**Work instructions:**
Show every line from the data below that includes "plane".

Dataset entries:
- - -

Calculated properties

formula, symmetry, system, functional, remark, calculated energy gap [eV], lab value
α-SnS, "Pnma, no. 62", "ε_biax = +3% in the (100) plane, all other strains zero", SCAN, doubtful: the result may owe much to the strain of another method's geometry, 1.55, "unstrained SnS (Pnma): band gap 1.01 eV (powder, diffuse reflectance spectroscopy)"
Ba2SrTe3, "P-3m1, no. 164", -, r²SCAN0, -, 3.24, -
HgTe, "F-43m, no. 216", (001) in-plane biaxial strain of -1.5%, MN12-SX, -, 0.00, "unstrained HgTe (F-43m): band gap 0 eV (a semimetal, at an unstated temperature)"
HfSnTe3S, "P-1, no. 2", -, r²SCAN, -, 0.00, -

- - -

**Response to this exercise:**
α-SnS, "Pnma, no. 62", "ε_biax = +3% in the (100) plane, all other strains zero", SCAN, doubtful: the result may owe much to the strain of another method's geometry, 1.55, "unstrained SnS (Pnma): band gap 1.01 eV (powder, diffuse reflectance spectroscopy)"
HgTe, "F-43m, no. 216", (001) in-plane biaxial strain of -1.5%, MN12-SX, -, 0.00, "unstrained HgTe (F-43m): band gap 0 eV (a semimetal, at an unstated temperature)"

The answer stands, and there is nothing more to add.